By the time I'm eighteen I smoke a pack a day. Everybody smokes.  Our high school restrooms are so filled with cigarette smoke during recess, one can hardly see. One day I am standing at the urinal, cigarette hanging from my lips, so focused on the act of peeing that I do not notice that the restroom becomes eerily quiet. I feel a light tap on my shoulder and, without looking back, I hand over my cigarette with, "Have a drag, but don't wet it with your spit." When I turn around, zipping up my fly, I find myself face to face with the vice principal holding my smoldering cigarette between his thumb and forefinger. Luckily, he is amused rather than angered by my confusion and utter surprise, so he just wags his finger at me sternly and confiscates my almost-full pack. The rest of the school will learn of this encounter in no time at all and I will hear the story repeated ad nauseam, but no more serious consequences follow.

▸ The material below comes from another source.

DFT results

formula, method, valence band offset ΔE_v (positive if lower in FeS₂) [eV], conduction band offset ΔE_c (positive if lower in FeS₂) [eV]
cubic FeS₂(100) covered by cubic SrTiO₃(100), r2SCAN+rVV10 with HSE06 band edges, -0.0596, 1.04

There are two things I do not know at that time (among many others): that I suffer from depression, and that alcohol, while appearing to temporarily help,  makes that worse. One night I meet with a friend, from the now defunct amateur theater, in a local cafe. We order a bottle of Coca Cola and two glasses. We pour the Coke into the glasses and I top it off with cheap vodka I am hiding in my backpack, making sure that the waitress does not see that. We keep drinking that way, ordering two more Cokes and giggling at the confused expression of the waitress, who can't quite figure out why we appear to be getting drunk on a common soft drink.

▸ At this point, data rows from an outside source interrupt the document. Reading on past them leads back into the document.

Calculated properties

[GGA-PBEsol] WBaAs₃ in C2/m, No. 12, under 4.5 GPa: average volume per atom = 25.5 Å3/atom
[r2SCAN-L] Pt₂Rh in P3̄m1, No. 164: average volume per atom = 15.2 Å3/atom
[GGA-PBEsol] SnCuZnSiAs₄ in I4̄, No. 82: average volume per atom = 22.3 Å3/atom
[HSE] AlGaZn₂Li in I4̄m2, No. 119: average volume per atom = 17.9 Å3/atom
[r²SCAN] Pd₂Ta₃ in I4/mmm, No. 139: average volume per atom = 16.7 Å3/atom
[PET-OMat-S (machine-learned potential)] ZnMg₂N₂ in I4/mmm, No. 139, under 12 GPa: average volume per atom = 11.1 Å3/atom
[vdW-DF2] Li₆NO₅I in F4̄3m, No. 216: average volume per atom = 11.4 Å3/atom
[r²SCAN] RhLa in P2₁/m, No. 11: average volume per atom = 23.6 Å3/atom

We still have some of the vodka left when I decide I had enough.  Alcohol does not agree with me and I vomit violently on my way home. It makes me feel a bit better and I do get home. My parents are watching TV behind closed doors and my sister is reading in bed.  I go to my room and decide to put in motion the plan I hatched just weeks ago - killing myself.

In a country as inebriated as Poland in the 1970s deaths from alcohol poisoning are not uncommon. Newspapers and television give grim reports of people dying after ingesting methanol - usually moonshine that is not properly distilled - or simply drinking too much ethanol (the "good" stuff). The latter reports often include the blood level of alcohol of the deceased. From that I learn that the percentages are rather tiny - less then half a percent is likely to cause death. I am obviously unable to drink enough alcohol to achieve lethal level, but what if I were to put alcohol directly into my blood? Much smaller amounts would be required. I want to die but I'm scared of pain, so this seems like an easy, almost pleasant way to go.

I calculate the amount of alcohol to be added to the bloodstream of an average person, and it turns out that one medium syringe would be enough. I fill a syringe I stole from my stepmother (a nurse) with the leftover vodka, and give myself an injection in the vein of my forearm. (I will later be complimented by a nurse in the ER for having found the vein on my first try, without any prior experience whatsoever.) The vodka burns my vein like hell, so I manage to squeeze in only half of the planned amount, but I figure I probably overestimated, so I lie down and prepare to die.

It occurs to me that, having written no suicide note,  I should at least let my sister know what's about to happen. I stagger into her room and drunkenly explain the situation, showing her the half-filled syringe.  I just want her to know, is all. She, of course, freaks out and tells my parents.  Ambulance is called and I'm taken to the ER, drifting in and out of consciousness. My life is not in any danger - I am just very, very drunk.

The ER nurse has me drink cup after cup of warm tap water, until I vomit. She administers that treatment three or four times until I puke back only the clear water - nothing else left in my stomach. (I will use that technique of "stomach flushing" in later years for food and alcohol poisoning. It's simple and effective.) I am given an appointment with a psychologist and sent home with my parents. I am not disappointed to still be alive, but I am a bit angry at myself for causing such a turmoil for what turned out to be a silly, drunken gesture.  I resolve to never do that again; either I will make sure that I die at the end, or not try at all - it's just too embarrassing.  Also, killing oneself is much harder than it appears in books an movies.